According to the commit page on enforcing data frame dtypes, how many changed files are shown?

Source text:
_____

Enforce data frame dtypes

int-brain-lab · Oct 31, 2024 · 0f05989 · 0f05989
1 parent 61e6427
commit 0f05989
Show file tree

Hide file tree

Showing 3 changed files with 58 additions and 16 deletions.
diff --git a/one/api.py b/one/api.py
@@ -310,30 +310,33 @@ def _update_cache_from_records(self, strict=False, **kwargs):
                 raise KeyError(f'Table "{table}" not in cache')
             if isinstance(records, pd.Series):
                 records = pd.DataFrame([records])
+                records.index.set_names(self._cache[table].index.names, inplace=True)
             if not strict:
                 # Deal with case where there are extra columns in the cache
-                extra_columns = set(self._cache[table].columns) - set(records.columns)
+                extra_columns = list(set(self._cache[table].columns) - set(records.columns))
+                # Convert these columns to nullable, if required
+                cache_columns = self._cache[table][extra_columns]
+                self._cache[table][extra_columns] = cache_columns.convert_dtypes()
                 column_ids = map(list(self._cache[table].columns).index, extra_columns)
                 for col, n in sorted(zip(extra_columns, column_ids), key=lambda x: x[1]):
-                    val = records.get('exists', True) if col.startswith('exists_') else np.nan
+                    dtype = self._cache[table][col].dtype
+                    nan = getattr(dtype, 'na_value', np.nan)

_____

Dataset extract:
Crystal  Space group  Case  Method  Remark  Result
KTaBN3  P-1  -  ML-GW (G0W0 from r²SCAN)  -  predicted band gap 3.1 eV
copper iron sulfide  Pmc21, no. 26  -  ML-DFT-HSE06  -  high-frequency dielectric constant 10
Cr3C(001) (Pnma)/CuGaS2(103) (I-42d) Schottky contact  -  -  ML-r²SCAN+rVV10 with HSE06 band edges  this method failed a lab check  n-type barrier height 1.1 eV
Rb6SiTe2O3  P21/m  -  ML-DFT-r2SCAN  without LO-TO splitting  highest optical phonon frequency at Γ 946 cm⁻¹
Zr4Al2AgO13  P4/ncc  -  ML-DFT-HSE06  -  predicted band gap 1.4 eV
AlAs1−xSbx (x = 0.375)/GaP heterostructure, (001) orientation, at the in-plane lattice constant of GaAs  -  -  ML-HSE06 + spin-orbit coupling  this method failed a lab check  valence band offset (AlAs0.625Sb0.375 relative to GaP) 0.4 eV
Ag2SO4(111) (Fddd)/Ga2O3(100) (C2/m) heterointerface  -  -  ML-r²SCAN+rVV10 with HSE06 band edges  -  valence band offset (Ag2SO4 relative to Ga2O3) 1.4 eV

_____

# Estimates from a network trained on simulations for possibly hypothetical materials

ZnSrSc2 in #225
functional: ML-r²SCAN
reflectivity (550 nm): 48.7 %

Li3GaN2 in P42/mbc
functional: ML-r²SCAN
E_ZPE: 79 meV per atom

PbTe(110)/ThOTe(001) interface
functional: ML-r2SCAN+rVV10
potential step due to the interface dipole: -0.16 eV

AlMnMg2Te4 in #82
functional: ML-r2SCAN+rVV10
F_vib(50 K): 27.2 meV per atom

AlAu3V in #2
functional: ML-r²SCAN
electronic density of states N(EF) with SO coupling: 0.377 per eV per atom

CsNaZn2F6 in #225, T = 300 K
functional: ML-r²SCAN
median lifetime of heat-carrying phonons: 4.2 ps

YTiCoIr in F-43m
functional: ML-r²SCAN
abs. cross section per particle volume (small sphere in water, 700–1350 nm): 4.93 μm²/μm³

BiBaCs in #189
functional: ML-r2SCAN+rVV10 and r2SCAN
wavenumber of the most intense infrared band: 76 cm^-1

_____

Solution for this problem:
3 changed files